• _Source document_:

Regardless of how exactly you choose to segment your prospects, the important thing is that your team identifies an overarching approach and employs it consistently. If you use different methods of segmentation for different marketing campaigns, for instance, it will make it harder for you to reuse lists from one campaign to the other.
Similarly, it’s important that each member of your team adopts a consistent approach to managing its own leads. If one of your team members segments leads using a different system, you’ll likely wind up with a slew of disorganized lists clogging up your CRM.
If you’re not sure what model is best for your school, the best approach is likely to look at how your team might be segmenting its leads already. Even if they don’t have a formal segmentation model in place, there are likely organizing inquiries according to some criteria as they come in. Using their methods as the basis for your CRM segmentation will make it easier for them to get to grips with the new methodology, and could make it more likely they will adopt it.
Segmentation by Admissions Stages
While the models identified in the previous section will allow you to segment new leads effectively, your approach shouldn’t necessarily be static. As prospects progress through your funnel, further segmentation will likely be necessary for those at different stages of the enrollment journey.

• _Required tasks_:
(A) Check each statement against the lead segmentation text above. Reply yes if it agrees and no if it does not, and quote the words that decide it.
(i) Using different segmentation methods for different marketing campaigns makes it easier to reuse lists.
(ii) Basing CRM segmentation on the team's own methods could make adoption of the new methodology more likely.
(iii) The approach to segmentation should not necessarily remain static.
(B) Using the lead segmentation text, answer the following, marking the answers in the same way.
(i) What will you likely wind up with if one team member segments leads using a different system?
(ii) What is likely the best approach if you are not sure what model is best for your school?
(iii) For which prospects will further segmentation likely be necessary as they progress through the funnel?

• _Data records_:
Simulation summary

compound	symmetry	case	experimental value	method	remark	result
NiCu$_{2}$Zn	P4/mmm	-	volume = 12.01 Å³/atom (diffraction)	PET-OMAD-S (machine-learned potential)	-	volume per atom 11.4 Å^3/atom
BiCo$_{6}$InN$_{2}$	P4/mmm	-	-	PBE	-	D(E) averaged from about 0.2 eV below to about 0.2 eV above E$_{F}$ 0.715 states/eV per atom; spin polarization near the Fermi level -60.56 %; largest local spin magnetic moment μ$_{spin}$ 1.045 μ_B
MgCd$_{4}$Te$_{5}$	Imm2	-	-	PBE	-	d$_{max}$ from Cd to its first coordination shell 2.870 Å
Cu$_{2}$O	Pn$\bar{3}$m	+1.5% uniaxial strain along [001]	-	MACE-MPA-0+D3(BJ) (machine-learned potential)	-	lowest zone-centre optic mode frequency (negative when imaginary) 49.31 cm⁻¹
α-CsSnI$_{3}$	-	+1.6% uniaxial strain along [001]	unstrained CsSnI3 (Pnma): volume = 43.59 Å³/atom (300 K, diffraction)	PET-OMAD-S (machine-learned potential)	-	volume per atom 46.6 Å^3/atom
PtNi$_{5}$	Pmmm	-3% uniaxial strain along [001]	-	MEAM (force field)	-	volume per atom 11.5 Å^3/atom
Tl$_{2}$NiSnTe$_{4}$	I$\bar{4}$2m	-	-	r²SCAN	doubtful: it relaxed to a cell whose proportions differ from the given one's by over 8%	volume per atom 32.5 Å^3/atom
Ga5Al3Se8	P3m1	-	-	vdW-DF-cx	doubtful: it includes the strain energy of another functional's geometry	formation energy -0.66 eV/atom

• _Responses in order_:
(A)
(i) No: "it will make it harder for you to reuse lists from one campaign to the other"
(ii) Yes: "could make it more likely they will adopt it"
(iii) Yes: "your approach shouldn’t necessarily be static"

(B)
(i) A slew of disorganized lists clogging up your CRM.
(ii) To look at how your team might be segmenting its leads already.
(iii) Those at different stages of the enrollment journey.